11 January 2012

Blanched Spinach Salad with Sliced Almonds

Everything I cook, I ask Justin to rate it on a scale from 1-10. Things generally fall in the 7 category for him, sometimes they strike a 5 or a 9, and nothing has yet to reach a 10. There are good recipes and great recipes. This is a great recipe.

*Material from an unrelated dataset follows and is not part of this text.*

ML-r2SCAN+rVV10 gives Ba3Pt4Sb4 [Immm, #71] a ρλ product along the best axis of 19.2 ×10⁻¹⁶ Ω m². ML-DFT-r2SCAN predicts that Ba4AgZn [I422, #97] has a ρλ product along the best axis of 25.0 ×10⁻¹⁶ Ω m². ML-r2SCAN+rVV10 gives Y3Ge5Zn2 [Cmmm, #65] a ρλ product along the best axis of 16.6 ×10⁻¹⁶ Ω m². ML-DFT-r2SCAN predicts that TiNi5Ga2 [I4/mmm, #139] has a ρλ product along the best axis of 16.5 ×10⁻¹⁶ Ω m². ML-DFT-r2SCAN gives Hf3Fe4Zn [R-3m] a ρλ product along the best axis of 14.8 ×10⁻¹⁶ Ω m². ML-r2SCAN+rVV10 gives La11MgSb3N3 [P-3m1, #164] a ρλ product along the best axis of 22.2 ×10⁻¹⁶ Ω m². ML-DFT-r2SCAN predicts that BiSnO2 [R-3m, #166] has a ρλ product along the best axis of 12.7 ×10⁻¹⁶ Ω m². ML-DFT-r2SCAN predicts that Zr3Sc3Si3Ru2 [P4/mmm, #123] has a ρλ product along the best axis of 17.3 ×10⁻¹⁶ Ω m². ML-DFT-r2SCAN predicts that Au4CuZn5 [P4/mmm, #123] has a ρλ product along the best axis of 8.8 ×10⁻¹⁶ Ω m². ML-DFT-r2SCAN predicts that Ho2W2Ge2C [C2/m, #12] has a ρλ product along the best axis of 25.9 ×10⁻¹⁶ Ω m². ML-DFT-r2SCAN gives Sr2Au5Ge3 [Ibam, #72] a ρλ product along the best axis of 19.6 ×10⁻¹⁶ Ω m². ML-DFT-r2SCAN gives Pd2B [Pnma] a ρλ product along the best axis of 10.2 ×10⁻¹⁶ Ω m². ML-DFT-r2SCAN predicts that Ba2PdPt3Sb4 [P-4m2] has a ρλ product along the best axis of 14.0 ×10⁻¹⁶ Ω m². ML-r2SCAN+rVV10 predicts that Ce7Ho7Pb5S14O11 [Cmm2, #35] has a ρλ product along the best axis of 156 ×10⁻¹⁶ Ω m². ML-DFT-r2SCAN gives MnFe7Si6Ir3Rh3 [Pmm2, #25] a ρλ product along the best axis of 14.3 ×10⁻¹⁶ Ω m². ML-DFT-r2SCAN gives Ca6Cu2P9Pt16Rh12 [I-4m2] a ρλ product along the best axis of 18.0 ×10⁻¹⁶ Ω m². ML-DFT-r2SCAN predicts that LaAu4Ge [Cmcm, #63] has a ρλ product along the best axis of 15.2 ×10⁻¹⁶ Ω m². ML-DFT-r2SCAN predicts that Fe8Ge2Zn3 [Pmmn, #59] has a ρλ product along the best axis of 14.0 ×10⁻¹⁶ Ω m². ML-DFT-r2SCAN gives ZrNbAl6 [P4/mmm, #123] a ρλ product along the best axis of 26.9 ×10⁻¹⁶ Ω m². ML-DFT-r2SCAN predicts that Sc3Co [Pnma, #62] has a ρλ product along the best axis of 26.1 ×10⁻¹⁶ Ω m². ML-DFT-r2SCAN gives SrCuSc [Pnma, #62] a ρλ product along the best axis of 22.1 ×10⁻¹⁶ Ω m². ML-DFT-r2SCAN gives La6Cu6Si3Ru [F222] a ρλ product along the best axis of 29.0 ×10⁻¹⁶ Ω m². ML-DFT-r2SCAN gives SrMg4Cu [Pmma] a ρλ product along the best axis of 12.2 ×10⁻¹⁶ Ω m². ML-DFT-r2SCAN predicts that Pt2Rh4PdGa3 [P4mm, #99] has a ρλ product along the best axis of 8.6 ×10⁻¹⁶ Ω m². ML-DFT-r2SCAN predicts that Sc2Rh9Zn [P4/mmm] has a ρλ product along the best axis of 8.1 ×10⁻¹⁶ Ω m². ML-DFT-r2SCAN predicts that Zr10RuPd3 [P63/mmc] has a ρλ product along the best axis of 18.4 ×10⁻¹⁶ Ω m². ML-r2SCAN+rVV10 predicts that Ti2AsSe2 [R-3m, #166] has a ρλ product along the best axis of 16.0 ×10⁻¹⁶ Ω m². ML-DFT-r2SCAN predicts that Fe2Ni3Pt2 [C2/m, #12] has a ρλ product along the best axis of 9.4 ×10⁻¹⁶ Ω m². ML-DFT-r2SCAN predicts that ZrTa2Rh [P63/mmc, #194] has a ρλ product along the best axis of 10.6 ×10⁻¹⁶ Ω m². ML-DFT-r2SCAN gives Hf3Sc3Ti6Co4Pt2 [Pmc21, #26] a ρλ product along the best axis of 14.8 ×10⁻¹⁶ Ω m². ML-DFT-r2SCAN predicts that YRh5Si2 [Immm, #71] has a ρλ product along the best axis of 11.1 ×10⁻¹⁶ Ω m². ML-DFT-r2SCAN gives SmCuAs [P63/mmc, #194] a ρλ product along the best axis of 22.1 ×10⁻¹⁶ Ω m².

We are pulling from Mark Bittman's 100 Simple Salads list these days for the greens in our fridge and I came across this recipe and revised it a bit. The softened spinach maintains some form and bite, the dressing is subtly rich and sweet, the capers add an elegant brightness and nuts a warm, crunchy, meatiness. I was blown away, maybe you will be, too.

INGREDIENTS
spinach preferably fresh, not bagged; cleaned of stems and dirt
olive oil
balsamic vinegar I use a gluten/sugar free variety
capers
sliced almonds the original recipe called for pine nuts, but I didn't have them and used sliced almonds instead - really delicious

DIRECTIONS
  1. In a bowl large enough to toss your spinach, whisk together olive oil with just a bit of balsamic.
  2. Blanch the spinach. Timing is key to get the texture right; the second you dunk the spinach in boiling water, immediately drain and plunge in iced water to stop its cooking process. Make sure your water is strongly bubbling before submerging the spinach and your colander and super cold iced water is ready to go.
  3. Gently squeeze spinach dry (careful not to mush it) and maybe even soak up some extra water with paper towels. Roughly chop.
  4. Toast some slivered almonds until golden.
  5. Add the spinach to the oil/vinegar dressing and fold in the capers using your fingers to toss everything together. 
  6. Top with the hot golden almonds. Serve immediately.